Three moles of ideal gas A with `(C_(p))/(C_(v))=(4)/(3)` is mixed with two moles of another ideal gas B with `(C _(P))/(C_(v))=(5)/(3)` The `(C_(P))/(C_(v))` of mixture is (Assuming temperature is constant)

To solve the problem of finding the \( \frac{C_P}{C_V} \) ratio for the mixture of two ideal gases A and B, we can follow these steps: ### Step 1: Identify the given data - For gas A: - Moles (\( n_1 \)) = 3 - \( \frac{C_P}{C_V} = \frac{4}{3} \) - For gas B: - Moles (\( n_2 \)) = 2 - \( \frac{C_P}{C_V} = \frac{5}{3} \) ### Step 2: Relate \( C_P \) and \( C_V \) Using the relationship \( C_P = C_V + R \), we can express \( \frac{C_P}{C_V} \) as: \[ \frac{C_P}{C_V} = 1 + \frac{R}{C_V} \] ### Step 3: Calculate \( C_V \) for both gases For gas A: \[ \frac{C_P}{C_V} = \frac{4}{3} \implies 1 + \frac{R}{C_{V1}} = \frac{4}{3} \] \[ \frac{R}{C_{V1}} = \frac{4}{3} - 1 = \frac{1}{3} \implies C_{V1} = 3R \] For gas B: \[ \frac{C_P}{C_V} = \frac{5}{3} \implies 1 + \frac{R}{C_{V2}} = \frac{5}{3} \] \[ \frac{R}{C_{V2}} = \frac{5}{3} - 1 = \frac{2}{3} \implies C_{V2} = \frac{3R}{2} \] ### Step 4: Use the formula for the mixture The \( \frac{C_P}{C_V} \) ratio for the mixture can be calculated using: \[ \frac{C_P}{C_V} = \frac{n_1 C_{P1} + n_2 C_{P2}}{n_1 C_{V1} + n_2 C_{V2}} \] Where \( C_{P1} = C_{V1} + R \) and \( C_{P2} = C_{V2} + R \).
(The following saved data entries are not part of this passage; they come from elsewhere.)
Surrogate-model predictions for known or invented materials.

[ML-DFT (r2SCAN)] triclinic PtGe₄As₄ (space group P1): modulus of rigidity = 49 GPa
[ML-DFT (r2SCAN)] tetragonal Ba₂ScPd₄Sn₃ (space group P-4m2): modulus of rigidity = 19.4 GPa
[ML-DFT (r2SCAN)] monoclinic BaSiBO₄F (space group Cc): modulus of rigidity = 45.6 GPa
[ML-r²SCAN+rVV10] tetragonal BaAg₂SnTe₄ (space group I-42m): modulus of rigidity = 12.1 GPa
[ML-r²SCAN+rVV10] cubic In₃Ga₃Al₂As₈ (space group I-43m): modulus of rigidity = 37.9 GPa
[ML-DFT (r2SCAN)] Ti5Mo4Mn (space group R-3m): modulus of rigidity = 38.0 GPa
[ML-DFT (r2SCAN)] Sc4Zr3O12 (space group P-1): modulus of rigidity = 83 GPa
[ML-r²SCAN+rVV10] orthorhombic Sr₂RhPtZn₄ (space group Amm2): modulus of rigidity = 24.4 GPa
[ML-DFT (r2SCAN)] SnSi6Se12S2 (space group I-4): modulus of rigidity = 7.0 GPa
[ML-r²SCAN+U] monoclinic Mg₄VO₅ (space group C2/m): modulus of rigidity = 131 GPa
[ML-r²SCAN+rVV10] monoclinic Na₂VO₃(OH) (space group P2₁): modulus of rigidity = 18.6 GPa
[ML-DFT (r2SCAN)] TaMn2NbPdRuPt4 (space group P63mc): modulus of rigidity = 93 GPa
[ML-DFT (LDA)] tetragonal CuAu₆ (space group P4/mmm): modulus of rigidity = 26.3 GPa
[ML-DFT-PBEsol] monoclinic K₂CaMgBi₂ (space group C2): modulus of rigidity = 10.5 GPa
[ML-DFT (r2SCAN)] monoclinic SrMg₁₁Al (space group C2/m): modulus of rigidity = 26.8 GPa
[ML-DFT (r2SCAN)] ZrTa2FeB5W2 (space group Pc): modulus of rigidity = 197 GPa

Now, substituting the values: - \( C_{P1} = C_{V1} + R = 3R + R = 4R \) - \( C_{P2} = C_{V2} + R = \frac{3R}{2} + R = \frac{5R}{2} \) ### Step 5: Substitute into the mixture formula Now substituting into the mixture formula: \[ \frac{C_P}{C_V} = \frac{3(4R) + 2\left(\frac{5R}{2}\right)}{3(3R) + 2\left(\frac{3R}{2}\right)} \] Calculating the numerator: \[ = \frac{12R + 5R}{9R + 3R} = \frac{17R}{12R} \] ### Step 6: Simplify the expression \[ \frac{C_P}{C_V} = \frac{17}{12} \] ### Step 7: Final answer Thus, the \( \frac{C_P}{C_V} \) ratio for the mixture is: \[ \frac{C_P}{C_V} = \frac{17}{12} \approx 1.42 \]